Pentagon scales back, delays first installment of NSPS

By Karen Rutzick

The Defense Department on Tuesday took a large step back in its plans for a massive personnel overhaul by drastically reducing the size of the first group of civilians set to enter the new human resources system, and announcing a delay in the start date.

The Pentagon has reduced the number of employees who are to begin receiving performance reviews under the initial installment of the National Security Personnel System to 11,000 from 65,000. The first group originally was scheduled to enter early this year, but that has been postponed until April 30.

The first paychecks received under the pay-for-performance system are now scheduled for January 2007.

The next group will go into the system on Oct. 1, and the third group will enter in January 2007. The Pentagon said it is still determining which employees will fall into these two groups.

NSPS is the department's plan to modernize human resources by reclassifying jobs and placing employees in broad paybands intended to give managers greater flexibility in hiring and setting pay raises. The General Schedule and its guaranteed raises are to be replaced by performance-based increases determined after more rigorous and meaningful performance reviews.

A coalition of labor unions banded together to file a lawsuit against aspects of NSPS that affect collective bargaining. Oral arguments in the case will be heard Jan. 24. Those same unions have said they are leaving the door open to file a case against the human resources portion of the system as well, once it is implemented.

The unions have complained that the Pentagon has not consulted with them in creating the new system, a charge the department strongly rejects.

In a message on the NSPS Web site, officials said they are delaying NSPS to work out some kinks in the system that they discovered from feedback.
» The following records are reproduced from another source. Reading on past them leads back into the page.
| 58 | 10.78 to 10.89 | 0.32 | 0.02 | 0.783 | O 99% |
| 59 | 10.79 to 10.99 | 0.30 | 0.02 | 0.781 | O 99% |
| 60 | 10.99 to 11.12 | 0.35 | 0.03 | 0.776 | O 99% |
| 61 | 11.62 to 11.75 | 0.07 | 0.01 | 0.753 | O 80% |
| 62 | 11.95 to 12.03 | 0.14 | 0.03 | 0.743 | O 81% |
| 63 | 12.01 to 12.07 | 0.18 | 0.02 | 0.741 | O 81% |
| 64 | 12.06 to 12.15 | 0.19 | 0.01 | 0.739 | O 81% |
| 65 | 12.14 to 12.21 | 0.19 | 0.01 | 0.736 | O 82% |
| 66 | 12.18 to 12.28 | 0.20 | 0.01 | 0.733 | O 81% |
| 67 | 12.97 to 13.81 | 0.81 | 0.01 | 0.695 | O 97% |
| 68 | 13.47 to 14.08 | 0.89 | 0.09 | 0.676 | O 97% |
| 69 | 13.92 to 14.18 | 0.59 | 0.05 | 0.668 | O 92% |
| 70 | 14.18 to 14.39 | 0.59 | 0.15 | 0.658 | O 96% |
| 71 | 14.25 to 14.56 | 0.71 | 0.16 | 0.654 | O 96% |
| 72 | 14.63 to 15.96 | 0.99 | 0.01 | 0.618 | O 95% |
| 73 | 16.19 to 16.80 | 0.78 | 0.03 | 0.577 | O 90% |
| 74 | 16.81 to 17.22 | 0.70 | 0.02 | 0.557 | O 94% |
| 75 | 17.54 to 17.71 | 0.56 | 0.03 | 0.536 | O 94% |
| 76 | 17.71 to 17.90 | 0.56 | 0.01 | 0.530 | O 94% |
| 77 | 18.39 to 18.58 | 0.76 | 0.01 | 0.506 | O 95% |
| 78 | 18.59 to 18.75 | 0.72 | 0.01 | 0.499 | O 92% |
| 79 | 20.34 to 20.92 | 0.35 | 0.10 | 0.432 | O 92% |
| 80 | 20.74 to 21.19 | 0.25 | 0.05 | 0.425 | O 97% |
| 81 | 20.86 to 21.47 | 0.29 | 0.08 | 0.419 | O 95% |
| 82 | 21.33 to 22.55 | 0.40 | 0.01 | 0.395 | O 88% |
| 83 | 25.49 to 25.65 | 0.02 | 0.02 | 0.289 | O 92% |
| 84 | 25.71 to 25.76 | 0.08 | 0.00 | 0.286 | O 98% |
| 85 | 26.25 to 26.65 | 0.10 | 0.01 | 0.267 | O 73% |
| 86 | 26.81 to 27.08 | 0.12 | 0.04 | 0.256 | O 67% |
| 87 | 27.02 to 27.29 | 0.14 | 0.02 | 0.252 | O 66% |
| 88 | 27.25 to 27.54 | 0.14 | 0.02 | 0.245 | O 66% |
| 89 | 27.48 to 27.72 | 0.16 | 0.03 | 0.242 | O 66% |
| 90 | 27.72 to 28.07 | 0.14 | 0.01 | 0.234 | O 67% |

The volume Grüneisen parameters of 2,500 modes of S1 picked at random from the mesh, of which 30 lie outside the plot. A positive one softens as the crystal swells. Modes with a negative one hold 3.1% of the heat capacity at 300 K.

### Expansion to first order

Warming at a fixed cell builds up a thermal pressure, positive in compression, whose slope with temperature is Σ c·γᵢ/V over the modes, where c is a mode's heat capacity. Letting the cell yield turns that into α = S·Σ c·γ/V. At 300 K, Cv = 2.3984 k per atom and V = 17.874 Å³ per atom, so Cv/V = 1.8527 MPa/K.

| Direction | γ, weighted by heat capacity | Thermal pressure's slope (MPa/K) | α (10⁻⁶/K) |
| --- | --- | --- | --- |
| xx | 0.861 | 1.596 | 6.34 |
| yy | 1.049 | 1.943 | 49.12 |
| zz | 1.404 | 2.601 | 23.21 |
| yz | 0.000 | 0.000 | 0.00 |
| xz | −0.113 | −0.209 | 0.55 |
| xy | 0.000 | 0.000 | 0.00 |

The first three add up to a volume coefficient of 78.7×10⁻⁶/K, and the shears are engineering strains. The tensor's principal values are 6.3, 23.2, 49.1×10⁻⁶/K. Zero-point motion alone swells the static cell by 1.02% in volume. The heat capacity at constant pressure adds T·V·α·C·α, which is 0.0644 k per atom at 300 K.

| T (K) | γ = αBV/Cv | α along a (10⁻⁶/K) | along b | along c | α volume | Volume over the static one (%) | Cp (J/(K mol of atoms)) |
| --- | --- | --- | --- | --- | --- | --- | --- |
| 30 | 1.364 | 1.05 | 10.21 | 2.85 | 14.22 | 1.032 | 2.717 |
| 40 | 1.352 | 1.73 | 14.78 | 5.77 | 22.35 | 1.050 | 4.313 |
| 50 | 1.351 | 2.26 | 19.44 | 8.63 | 30.39 | 1.077 | 5.872 |
| 75 | 1.337 | 3.11 | 29.43 | 13.96 | 46.53 | 1.174 | 9.112 |
| 100 | 1.298 | 3.64 | 36.17 | 17.02 | 56.86 | 1.304 | 11.508 |
| 125 | 1.250 | 4.08 | 40.51 | 18.86 | 63.50 | 1.455 | 13.380 |
| 150 | 1.203 | 4.50 | 43.35 | 20.07 | 67.98 | 1.620 | 14.914 |
| 200 | 1.126 | 5.27 | 46.58 | 21.59 | 73.50 | 1.975 | 17.316 |
| 250 | 1.069 | 5.88 | 48.21 | 22.53 | 76.67 | 2.351 | 19.109 |
| 300 | 1.027 | 6.34 | 49.12 | 23.16 | 78.67 | 2.740 | 20.477 |
| 350 | 0.997 | 6.68 | 49.67 | 23.60 | 80.01 | 3.137 | 21.537 |
| 400 | 0.975 | 6.94 | 50.03 | 23.93 | 80.95 | 3.539 | 22.370 |
| 450 | 0.959 | 7.13 | 50.28 | 24.17 | 81.63 | 3.946 | 23.038 |
| 500 | 0.946 | 7.27 | 50.45 | 24.36 | 82.13 | 4.355 | 23.583 |
| 600 | 0.928 | 7.48 | 50.68 | 24.62 | 82.82 | 5.180 | 24.421 |

Under 30 K the mesh is too coarse for the few modes that count. By 700 K the strain from warming has passed 1.7% in the mean or 3% in one direction, and a theory of first order gives no value.

The coefficients of thermal expansion of S1, along the conventional cell's axes to first order (left) and of its volume (right). The first-order curves end before the strain from warming passes 1.7% in the mean or 3% in one direction. The quasi-harmonic curve ends where its least free energy leaves the volumes in the fit, or at 1,000 K.

### The quasi-harmonic approximation over volume

At each of these volumes the cell's shape and the atoms were relaxed in the static potential, and the phonons were calculated again. Energies are in meV per atom, the static one being measured from the static minimum.

| Change (%) | Volume (Å³/atom) | Static energy | Static pressure (GPa) | Lowest mode (THz) | Mean (THz) | Phonons' free energy at 0 K | 300 K | 600 K | 900 K | In the fit |
| --- | --- | --- | --- | --- | --- | --- | --- | --- | --- | --- |
| −3.5 | 17.248 | 1.79 | 0.952 | 0.11 | 9.547 | 59.22 | 17.68 | −88.93 | −232.73 | yes |
| −2.0 | 17.516 | 0.57 | 0.518 | 0.11 | 9.475 | 58.78 | 16.53 | −91.09 | −235.92 | yes |
| −1.0 | 17.695 | 0.14 | 0.251 | 0.11 | 9.428 | 58.49 | 15.78 | −92.50 | −238.01 | yes |
| 0.0 | 17.874 | 0.00 | 0.000 | 0.12 | 9.383 | 58.21 | 15.04 | −93.90 | −240.09 | yes |
| 1.0 | 18.053 | 0.13 | −0.234 | 0.11 | 9.340 | 57.94 | 14.31 | −95.28 | −242.14 | yes |
| 2.0 | 18.231 | 0.52 | −0.452 | 0.12 | 9.297 | 57.68 | 13.56 | −96.70 | −244.25 | yes |
| 3.5 | 18.499 | 1.53 | −0.748 | 0.12 | 9.235 | 57.29 | 12.42 | −98.87 | −247.48 | yes |
| 5.0 | 18.768 | 3.00 | −1.002 | 0.12 | 9.178 | 56.93 | 11.30 | −101.02 | −250.67 | yes |
| 7.0 | 19.125 | 5.58 | −1.305 | 0.10 | 9.109 | 56.51 | 9.96 | −103.59 | −254.48 | yes |
| 9.5 | 19.572 | 9.66 | −1.603 | 0.10 | 9.037 | 56.06 | 8.53 | −106.31 | −258.53 | yes |

The static energy is fitted by a third-order Birch–Murnaghan curve, which gives the calculated pressures within 0.02 GPa, and the phonons' free energy by a parabola, which misses it at 300 K by at most 0.092 meV per atom. Their sum F is least at the equilibrium volume. There B = V·∂²F/∂V², α = (∂s/∂V)/B with s the entropy, and Cp = Cv + T·V·B·α².

| T (K) | Volume (Å³/atom) | B (GPa) | α volume (10⁻⁶/K) | The same to first order | Cp (J/(K mol of atoms)) |
| --- | --- | --- | --- | --- | --- |
| 0 | 18.0540 | 23.5 | 0.0 | 0.0 | 0.000 |
| 50 | 18.0662 | 23.4 | 33.9 | 30.4 | 5.989 |
| 75 | 18.0859 | 23.2 | 50.8 | 46.5 | 9.238 |
| 100 | 18.1115 | 23.0 | 61.7 | 56.9 | 11.624 |
| 125 | 18.1411 | 22.7 | 69.0 | 63.5 | 13.485 |
| 150 | 18.1736 | 22.5 | 74.1 | 68.0 | 15.011 |
| 200 | 18.2445 | 22.0 | 80.9 | 73.5 | 17.405 |
| 250 | 18.3206 | 21.6 | 85.4 | 76.7 | 19.195 |
| 300 | 18.4008 | 21.1 | 88.8 | 78.7 | 20.564 |
| 350 | 18.4838 | 20.6 | 91.5 | 80.0 | 21.627 |
| 400 | 18.5698 | 20.1 | 93.9 | 80.9 | 22.467 |
| 450 | 18.6581 | 19.7 | 96.0 | 81.6 | 23.143 |
| 500 | 18.7487 | 19.2 | 97.9 | 82.1 | 23.700 |
| 600 | 18.9370 | 18.3 | 101.5 | 82.8 | 24.567 |
| 700 | 19.1333 | 17.4 | 104.8 | none | 25.227 |
| 800 | 19.3378 | 16.6 | 107.9 | none | 25.761 |
| 900 | 19.5504 | 15.8 | 110.9 | none | 26.216 |

By 1000 K the least free energy has left the volumes in the fit, and no value is given.

The fitted quasi-harmonic free energy of S1 against volume, each curve measured from its own lowest value, with a dot on each minimum that lies inside the range (left). The bulk modulus is the curvature at the minimum (right).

The explanation was identical to one given in a Dec. 23 letter that announced the department was delaying training on the system.
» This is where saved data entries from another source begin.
# Local structure and the atoms' vibrations: Ca3Sc2Cr2S3F18, polymorph F1

The nominal charges in Ca3Sc2Cr2S3F18 are Ca +2, Sc +3, Cr +6, S -2 and F -1.

The phonons here are calculated in the learned interatomic potential that was used for the structure search.

Total scattering and X-ray absorption fine structure see distances between atoms, blurred by vibration. Neighbours tend to move together, so the blur is less than their separate motions would give. For two atoms joined by the unit vector d, the mean square relative displacement is σ² = d·U₁·d + d·U₂·d − 2⟨(d·u₁)(d·u₂)⟩, where U is an atom's own mean square displacement and the last term is summed over all the phonons with their phases.

Polymorph F1's values are those of ordering F1-1 (P1, 56 atoms) alone. It stands for 99% of the weight at 300 K, which is its own and that of any other orderings that weren't calculated and are assigned to it. It is periodic, so disorder among the sites isn't included.

## Polymorph F1

The phonons are the learned potential's, from a supercell of 2576 atoms and a mesh of 10×6×6 wave vectors. Distances are those of its static structure, with no thermal expansion.

### Near contacts

Each row is a set of contacts that symmetry makes equal, in the first shell of its two elements. Two elements are listed if their shortest distance is within 1.25 times the larger of their nearest-neighbour distances. A shell ends at the widest gap in their distances that begins within 1.35 times the shortest. σ² is in Å². The last column is the share of the two atoms' separate motion at 300 K that their moving together removes.

| Pair | Length (Å) | In the primitive cell | σ² at 20 K | σ² at 100 K | σ² at 200 K | σ² at 300 K | σ² at 450 K | σ² at 600 K | Correlation |
| --- | --- | --- | --- | --- | --- | --- | --- | --- | --- |
| Ca–F | 2.195 | 1 | 0.0032 | 0.0033 | 0.0039 | 0.0049 | 0.0065 | 0.0083 | 66% |
| Ca–F | 2.207 | 1 | 0.0034 | 0.0036 | 0.0043 | 0.0054 | 0.0073 | 0.0094 | 69% |
| Ca–F | 2.213 | 1 | 0.0035 | 0.0036 | 0.0043 | 0.0054 | 0.0073 | 0.0094 | 69% |
| Ca–F | 2.216 | 1 | 0.0036 | 0.0037 | 0.0045 | 0.0056 | 0.0076 | 0.0098 | 71% |
| Ca–F | 2.217 | 1 | 0.0035 | 0.0036 | 0.0044 | 0.0056 | 0.0076 | 0.0098 | 73% |
| Ca–F | 2.224 | 1 | 0.0036 | 0.0038 | 0.0047 | 0.0060 | 0.0082 | 0.0105 | 69% |
| Ca–F | 2.252 | 1 | 0.0037 | 0.0039 | 0.0048 | 0.0060 | 0.0083 | 0.0106 | 62% |
| Ca–F | 2.259 | 1 | 0.0040 | 0.0042 | 0.0051 | 0.0066 | 0.0091 | 0.0117 | 71% |
| Ca–F | 2.275 | 1 | 0.0037 | 0.0040 | 0.0051 | 0.0066 | 0.0091 | 0.0118 | 54% |
| Ca–F | 2.277 | 1 | 0.0039 | 0.0043 | 0.0056 | 0.0074 | 0.0103 | 0.0133 | 60% |
| Ca–F | 2.284 | 1 | 0.0041 | 0.0043 | 0.0055 | 0.0071 | 0.0098 | 0.0127 | 58% |
| Ca–F | 2.287 | 1 | 0.0039 | 0.0042 | 0.0054 | 0.0070 | 0.0097 | 0.0125 | 55% |
| Ca–F | 2.291 | 1 | 0.0039 | 0.0041 | 0.0052 | 0.0067 | 0.0092 | 0.0119 | 56% |
| Ca–F | 2.296 | 1 | 0.0043 | 0.0045 | 0.0058 | 0.0075 | 0.0105 | 0.0136 | 61% |
| Ca–F | 2.299 | 1 | 0.0044 | 0.0047 | 0.0061 | 0.0080 | 0.0111 | 0.0144 | 57% |
| Ca–F | 2.303 | 1 | 0.0043 | 0.0045 | 0.0056 | 0.0072 | 0.0100 | 0.0130 | 60% |
| Ca–F | 2.311 | 1 | 0.0040 | 0.0044 | 0.0057 | 0.0074 | 0.0103 | 0.0133 | 53% |
| Ca–F | 2.322 | 1 | 0.0042 | 0.0045 | 0.0059 | 0.0078 | 0.0109 | 0.0141 | 50% |
| Ca–F | 2.322 | 1 | 0.0042 | 0.0045 | 0.0057 | 0.0074 | 0.0102 | 0.0132 | 55% |
| Ca–F | 2.327 | 1 | 0.0043 | 0.0046 | 0.0060 | 0.0079 | 0.0110 | 0.0142 | 60% |
| Ca–F | 2.328 | 1 | 0.0042 | 0.0045 | 0.0058 | 0.0075 | 0.0105 | 0.0136 | 57% |
| Ca–F | 2.350 | 1 | 0.0045 | 0.0049 | 0.0066 | 0.0087 | 0.0122 | 0.0159 | 50% |
| Ca–F | 2.357 | 1 | 0.0045 | 0.0053 | 0.0075 | 0.0101 | 0.0144 | 0.0188 | 44% |
| Ca–F | 2.362 | 1 | 0.0049 | 0.0054 | 0.0073 | 0.0098 | 0.0139 | 0.0181 | 44% |
| Ca–F | 2.364 | 1 | 0.0047 | 0.0052 | 0.0071 | 0.0094 | 0.0133 | 0.0174 | 48% |
| Ca–F | 2.369 | 1 | 0.0046 | 0.0052 | 0.0070 | 0.0094 | 0.0132 | 0.0172 | 43% |
| Ca–F | 2.372 | 1 | 0.0048 | 0.0054 | 0.0075 | 0.0101 | 0.0143 | 0.0187 | 47% |
| Ca–F | 2.389 | 1 | 0.0054 | 0.0062 | 0.0087 | 0.0119 | 0.0171 | 0.0224 | 41% |
| Ca–F | 2.401 | 1 | 0.0051 | 0.0058 | 0.0081 | 0.0109 | 0.0156 | 0.0204 | 46% |
| Ca–F | 2.406 | 1 | 0.0052 | 0.0059 | 0.0083 | 0.0113 | 0.0162 | 0.0212 | 39% |
| Ca–F | 2.415 | 1 | 0.0054 | 0.0063 | 0.0089 | 0.0121 | 0.0173 | 0.0227 | 39% |
| Ca–F | 2.415 | 1 | 0.0054 | 0.0061 | 0.0087 | 0.0118 | 0.0169 | 0.0221 | 38% |
| Ca–F | 2.424 | 1 | 0.0057 | 0.0066 | 0.0094 | 0.0130 | 0.0186 | 0.0244 | 35% |
| Ca–F | 2.426 | 1 | 0.0058 | 0.0065 | 0.0092 | 0.0126 | 0.0180 | 0.0236 | 41% |
| Ca–F | 2.428 | 1 | 0.0053 | 0.0065 | 0.0095 | 0.0130 | 0.0187 | 0.0246 | 33% |
| Ca–F | 2.436 | 1 | 0.0057 | 0.0067 | 0.0097 | 0.0134 | 0.0192 | 0.0253 | 34% |
| Ca–F | 2.442 | 1 | 0.0060 | 0.0071 | 0.0104 | 0.0143 | 0.0207 | 0.0272 | 39% |
| Ca–F | 2.443 | 1 | 0.0059 | 0.0068 | 0.0098 | 0.0136 | 0.0195 | 0.0256 | 38% |
| Ca–F | 2.459 | 1 | 0.0062 | 0.0073 | 0.0108 | 0.0150 | 0.0217 | 0.0285 | 30% |
| Ca–F | 2.463 | 1 | 0.0064 | 0.0075 | 0.0111 | 0.0154 | 0.0223 | 0.0293 | 34% |
| Ca–F | 2.486 | 1 | 0.0066 | 0.0080 | 0.0122 | 0.0170 | 0.0247 | 0.0326 | 25% |
| Ca–F | 2.516 | 1 | 0.0067 | 0.0085 | 0.0132 | 0.0186 | 0.0270 | 0.0356 | 26% |
| Ca–F | 2.531 | 1 | 0.0066 | 0.0082 | 0.0125 | 0.0175 | 0.0253 | 0.0334 | 17% |
| Ca–F | 2.774 | 1 | 0.0099 | 0.0159 | 0.0276 | 0.0402 | 0.0594 | 0.0788 | −6% |
| Sc–F | 1.935 | 1 | 0.0023 | 0.0023 | 0.0024 | 0.0028 | 0.0034 | 0.0042 | 83% |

"Ensuring that we 'take the time to do this right' has always been a principle in our event-driven implementation approach," the statement said. "We want to make sure that our employees, supervisors and leaders fully understand this system, and that they have the tools to succeed in a results-focused, performance-based environment."

Of the 11,000 employees still left in the first group, 2,200 of them are in the Naval Sea Systems Command headquarters and program executive offices. NSPS officials said they singled out NAVSEA to serve as a pilot because of its experience with demonstrations projects in personnel systems.

Matt Biggs, spokesman for the coalition of labor unions, said starting 11,000 employees on NSPS is nothing more than another demonstration project.

"They haven't worked with the workers on putting this together," Biggs said. The delay "is reflective of a lot of what seem to be internal issues with implementing this. I think they're overwhelmed and in over their heads."

American Federation of Government Employees president John Gage said the setback validates his union's longstanding concerns with NSPS.

"If you look at DoD's recent actions, it is clear that they are not ready to implement such a far-reaching system," Gage said. "DoD now needs to face the facts, scrap what they have and start over."

In addition to the NAVSEA employees, employees still in the initial grouping include 2,418 employees at Tinker Air Force Base in Oklahoma, 2,348 employees in various Army human resources offices and 990 employees in the Defense Threat Reduction Agency.